1

I want to check if a column contains some set of special characters and do evaluation further, I was able to do it for most of the spl chars but not for one particular spl character. Has anyone come across and handled this spl char- Å? I even used backslash to escape it but in vain, as seen in the code below.


    --
    t1 = LOAD '$input_track1' using PigStorage('|') as (t1data:chararray,           sec_col:int);
    t1_output = foreach t1 generate $0, (CASE WHEN SUBSTRING($0, 0, 1) IN ('F','S') THEN 1 ELSE 0 END) AS ORR,
   (CASE WHEN SUBSTRING($0, 0, 1) IN ('^','@', '|','[',']','-','`','{','}','~','!','#','$','%','&','(',')','*','<','>',':','=','?', '"','\'''\Å')      THEN 1 ELSE 0 END) AS ORR2;
 dump track1_output;

Sample data:

ÅSecond|456

mercuryman
  • 11
  • 3
  • `Å` is a Norwegian letter. If you found that you may also find `Æ` and `Ø`. There are many other "special" characters you need to consider like that. – melwil Jul 10 '15 at 08:26
  • These are the only set of special characters expected in the data, so need to handle only these. – mercuryman Jul 10 '15 at 16:55
  • Have you tried using unicode notation? For that character it should be "\u00C5". You might also want to consider writing a UDF for this, should be way easier and more readable :) – LiMuBei Jul 14 '15 at 15:50

0 Answers0

--- EXERCISE DIRECTIONS ---
In the forum thread about handling the character Å, a comment suggests considering writing a UDF. Explain in one to three sentences why it makes that suggestion.

--- RECORD EXCERPTS ---
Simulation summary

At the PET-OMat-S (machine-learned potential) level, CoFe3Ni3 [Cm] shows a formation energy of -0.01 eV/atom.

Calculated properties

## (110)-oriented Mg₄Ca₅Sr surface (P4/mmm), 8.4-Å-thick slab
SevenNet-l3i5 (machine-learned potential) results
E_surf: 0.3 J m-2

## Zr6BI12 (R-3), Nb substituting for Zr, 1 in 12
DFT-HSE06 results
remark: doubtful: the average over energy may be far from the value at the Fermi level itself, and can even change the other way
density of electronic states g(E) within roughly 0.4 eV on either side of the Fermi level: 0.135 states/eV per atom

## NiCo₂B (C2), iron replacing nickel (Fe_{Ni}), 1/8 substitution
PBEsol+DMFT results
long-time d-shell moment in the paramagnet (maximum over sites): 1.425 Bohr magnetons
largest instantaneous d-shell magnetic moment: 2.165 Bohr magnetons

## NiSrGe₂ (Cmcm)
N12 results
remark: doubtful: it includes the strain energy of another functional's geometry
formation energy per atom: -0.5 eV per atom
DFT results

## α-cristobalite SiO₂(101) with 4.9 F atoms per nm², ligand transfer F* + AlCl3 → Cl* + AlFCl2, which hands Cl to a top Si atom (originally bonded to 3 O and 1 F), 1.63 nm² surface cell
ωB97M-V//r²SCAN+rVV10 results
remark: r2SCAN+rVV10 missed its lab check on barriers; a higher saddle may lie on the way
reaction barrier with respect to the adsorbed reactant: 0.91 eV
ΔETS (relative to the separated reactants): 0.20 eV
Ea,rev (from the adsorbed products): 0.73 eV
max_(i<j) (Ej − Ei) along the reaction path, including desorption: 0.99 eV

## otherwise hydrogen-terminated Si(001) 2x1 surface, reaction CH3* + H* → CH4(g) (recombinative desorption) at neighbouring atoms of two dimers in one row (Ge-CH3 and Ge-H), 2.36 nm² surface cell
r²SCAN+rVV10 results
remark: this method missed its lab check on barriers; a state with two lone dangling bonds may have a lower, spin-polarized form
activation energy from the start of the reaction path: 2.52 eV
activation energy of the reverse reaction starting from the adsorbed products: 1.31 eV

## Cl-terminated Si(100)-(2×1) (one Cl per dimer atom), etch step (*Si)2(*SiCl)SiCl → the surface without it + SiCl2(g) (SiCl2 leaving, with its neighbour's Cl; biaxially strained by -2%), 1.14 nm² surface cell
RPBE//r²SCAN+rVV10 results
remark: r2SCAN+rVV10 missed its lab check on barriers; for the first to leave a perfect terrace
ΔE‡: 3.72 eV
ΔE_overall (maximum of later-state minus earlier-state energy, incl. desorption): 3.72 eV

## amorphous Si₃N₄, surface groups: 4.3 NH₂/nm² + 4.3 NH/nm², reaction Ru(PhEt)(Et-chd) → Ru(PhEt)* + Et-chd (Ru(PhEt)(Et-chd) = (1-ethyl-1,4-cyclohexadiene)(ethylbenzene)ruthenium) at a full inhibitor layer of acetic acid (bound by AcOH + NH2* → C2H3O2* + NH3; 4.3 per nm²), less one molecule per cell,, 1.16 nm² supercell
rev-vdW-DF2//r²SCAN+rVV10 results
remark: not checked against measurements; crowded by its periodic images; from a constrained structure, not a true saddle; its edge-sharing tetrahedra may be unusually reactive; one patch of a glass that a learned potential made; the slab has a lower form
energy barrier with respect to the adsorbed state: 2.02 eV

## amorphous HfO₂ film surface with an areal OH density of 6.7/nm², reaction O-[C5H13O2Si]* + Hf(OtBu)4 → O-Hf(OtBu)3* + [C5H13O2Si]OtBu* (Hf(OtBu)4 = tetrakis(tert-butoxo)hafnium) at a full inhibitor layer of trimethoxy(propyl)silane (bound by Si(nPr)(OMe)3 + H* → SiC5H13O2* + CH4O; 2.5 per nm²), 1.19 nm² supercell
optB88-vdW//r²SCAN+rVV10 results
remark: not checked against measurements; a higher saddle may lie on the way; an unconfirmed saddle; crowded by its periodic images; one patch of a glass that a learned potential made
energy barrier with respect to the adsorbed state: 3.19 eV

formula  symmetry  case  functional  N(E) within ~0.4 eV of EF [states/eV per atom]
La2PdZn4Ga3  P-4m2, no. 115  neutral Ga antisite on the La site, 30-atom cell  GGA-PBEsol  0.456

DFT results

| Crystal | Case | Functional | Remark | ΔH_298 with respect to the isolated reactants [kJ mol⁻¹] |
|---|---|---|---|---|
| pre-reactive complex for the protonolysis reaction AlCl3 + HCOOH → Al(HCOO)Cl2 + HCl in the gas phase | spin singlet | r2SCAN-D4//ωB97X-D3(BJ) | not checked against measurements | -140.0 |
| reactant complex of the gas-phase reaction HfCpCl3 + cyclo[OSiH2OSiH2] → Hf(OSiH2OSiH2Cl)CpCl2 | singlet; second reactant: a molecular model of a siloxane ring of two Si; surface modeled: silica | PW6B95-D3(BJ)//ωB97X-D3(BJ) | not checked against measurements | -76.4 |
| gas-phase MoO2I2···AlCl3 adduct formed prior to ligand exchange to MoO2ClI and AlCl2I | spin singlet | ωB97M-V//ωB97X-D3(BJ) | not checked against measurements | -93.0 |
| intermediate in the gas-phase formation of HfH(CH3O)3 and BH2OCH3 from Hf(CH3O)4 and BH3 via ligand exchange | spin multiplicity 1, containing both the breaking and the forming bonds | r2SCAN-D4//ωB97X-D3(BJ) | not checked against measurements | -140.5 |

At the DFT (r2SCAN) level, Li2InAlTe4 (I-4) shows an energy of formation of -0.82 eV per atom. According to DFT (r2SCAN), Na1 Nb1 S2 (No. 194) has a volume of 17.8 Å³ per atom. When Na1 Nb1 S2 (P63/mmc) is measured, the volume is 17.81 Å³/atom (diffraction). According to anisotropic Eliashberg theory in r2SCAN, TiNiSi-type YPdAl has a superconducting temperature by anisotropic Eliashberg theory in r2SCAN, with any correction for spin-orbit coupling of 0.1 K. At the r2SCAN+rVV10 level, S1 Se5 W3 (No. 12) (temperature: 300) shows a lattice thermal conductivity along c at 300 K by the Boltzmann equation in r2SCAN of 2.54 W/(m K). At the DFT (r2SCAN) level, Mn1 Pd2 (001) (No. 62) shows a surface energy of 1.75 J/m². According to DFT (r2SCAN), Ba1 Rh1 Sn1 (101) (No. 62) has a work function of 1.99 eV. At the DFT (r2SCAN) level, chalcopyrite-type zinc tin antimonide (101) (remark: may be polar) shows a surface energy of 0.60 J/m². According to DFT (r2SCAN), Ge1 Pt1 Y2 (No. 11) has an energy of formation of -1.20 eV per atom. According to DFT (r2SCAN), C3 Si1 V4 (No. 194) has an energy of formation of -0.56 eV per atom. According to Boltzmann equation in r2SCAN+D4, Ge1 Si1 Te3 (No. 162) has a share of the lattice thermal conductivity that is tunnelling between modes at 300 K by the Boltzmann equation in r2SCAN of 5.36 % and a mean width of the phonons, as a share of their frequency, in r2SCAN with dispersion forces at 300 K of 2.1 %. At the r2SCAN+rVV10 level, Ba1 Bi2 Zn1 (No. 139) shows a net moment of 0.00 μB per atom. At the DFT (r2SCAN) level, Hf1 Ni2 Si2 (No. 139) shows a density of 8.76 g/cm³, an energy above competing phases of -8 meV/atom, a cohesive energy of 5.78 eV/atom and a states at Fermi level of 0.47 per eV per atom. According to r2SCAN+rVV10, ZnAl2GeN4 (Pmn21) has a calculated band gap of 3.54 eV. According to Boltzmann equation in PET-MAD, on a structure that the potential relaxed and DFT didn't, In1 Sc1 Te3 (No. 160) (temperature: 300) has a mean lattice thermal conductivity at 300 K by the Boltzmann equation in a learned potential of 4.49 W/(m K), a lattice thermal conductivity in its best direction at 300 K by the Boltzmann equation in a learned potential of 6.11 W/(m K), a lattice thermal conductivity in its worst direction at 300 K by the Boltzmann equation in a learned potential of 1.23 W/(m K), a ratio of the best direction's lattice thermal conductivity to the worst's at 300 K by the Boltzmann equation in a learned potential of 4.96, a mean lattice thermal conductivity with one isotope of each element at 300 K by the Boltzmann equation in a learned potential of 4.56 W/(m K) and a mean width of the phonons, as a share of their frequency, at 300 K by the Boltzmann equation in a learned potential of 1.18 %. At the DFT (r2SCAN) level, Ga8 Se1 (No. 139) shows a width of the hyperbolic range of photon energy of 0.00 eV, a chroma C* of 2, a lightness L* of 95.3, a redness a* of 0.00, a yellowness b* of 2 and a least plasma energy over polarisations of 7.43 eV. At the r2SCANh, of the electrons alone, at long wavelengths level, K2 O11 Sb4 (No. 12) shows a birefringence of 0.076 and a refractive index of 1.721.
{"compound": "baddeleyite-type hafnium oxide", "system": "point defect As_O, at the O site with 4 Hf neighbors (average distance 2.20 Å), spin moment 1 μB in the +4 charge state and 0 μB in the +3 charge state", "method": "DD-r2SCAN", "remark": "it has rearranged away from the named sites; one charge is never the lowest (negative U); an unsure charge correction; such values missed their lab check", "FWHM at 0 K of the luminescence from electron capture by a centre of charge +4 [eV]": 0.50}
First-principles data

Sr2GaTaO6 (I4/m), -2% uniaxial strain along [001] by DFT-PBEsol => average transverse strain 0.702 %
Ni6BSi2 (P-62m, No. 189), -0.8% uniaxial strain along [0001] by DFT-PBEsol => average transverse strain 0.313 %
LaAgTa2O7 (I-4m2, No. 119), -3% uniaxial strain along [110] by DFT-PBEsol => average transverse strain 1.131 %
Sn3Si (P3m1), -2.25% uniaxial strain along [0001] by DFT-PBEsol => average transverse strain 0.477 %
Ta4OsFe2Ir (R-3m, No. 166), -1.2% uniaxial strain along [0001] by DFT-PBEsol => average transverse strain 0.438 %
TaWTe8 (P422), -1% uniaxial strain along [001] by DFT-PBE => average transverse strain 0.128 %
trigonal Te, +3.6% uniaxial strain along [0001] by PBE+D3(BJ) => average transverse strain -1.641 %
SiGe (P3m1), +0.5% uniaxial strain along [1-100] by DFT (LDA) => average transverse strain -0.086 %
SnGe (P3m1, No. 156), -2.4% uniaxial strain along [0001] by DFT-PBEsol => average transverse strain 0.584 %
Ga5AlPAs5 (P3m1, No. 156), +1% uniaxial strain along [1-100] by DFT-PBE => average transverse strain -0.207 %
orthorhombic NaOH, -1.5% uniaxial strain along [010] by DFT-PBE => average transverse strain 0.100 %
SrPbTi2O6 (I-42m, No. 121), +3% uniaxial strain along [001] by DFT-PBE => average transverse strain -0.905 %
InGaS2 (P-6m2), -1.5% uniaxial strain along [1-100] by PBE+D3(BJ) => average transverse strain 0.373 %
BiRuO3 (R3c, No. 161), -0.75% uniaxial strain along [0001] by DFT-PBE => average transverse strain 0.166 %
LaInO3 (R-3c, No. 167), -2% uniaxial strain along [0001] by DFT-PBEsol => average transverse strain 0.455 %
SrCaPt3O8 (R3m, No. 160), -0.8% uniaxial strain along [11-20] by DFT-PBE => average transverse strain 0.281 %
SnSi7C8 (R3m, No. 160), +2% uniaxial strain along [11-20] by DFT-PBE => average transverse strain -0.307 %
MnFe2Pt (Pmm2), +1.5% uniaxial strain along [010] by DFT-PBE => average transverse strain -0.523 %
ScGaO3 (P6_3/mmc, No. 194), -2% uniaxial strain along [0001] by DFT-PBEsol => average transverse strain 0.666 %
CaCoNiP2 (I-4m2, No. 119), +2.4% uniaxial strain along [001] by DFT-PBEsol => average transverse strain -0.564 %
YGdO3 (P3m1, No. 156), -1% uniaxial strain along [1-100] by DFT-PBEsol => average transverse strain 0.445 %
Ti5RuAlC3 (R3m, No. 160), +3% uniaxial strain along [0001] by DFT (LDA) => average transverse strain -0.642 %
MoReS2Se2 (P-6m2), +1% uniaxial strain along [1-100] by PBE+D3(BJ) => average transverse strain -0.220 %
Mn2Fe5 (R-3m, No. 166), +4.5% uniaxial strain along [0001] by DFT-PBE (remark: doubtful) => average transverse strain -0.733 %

--- ANSWER SPACE ---
The comment suggests considering a UDF because it should be way easier and more readable.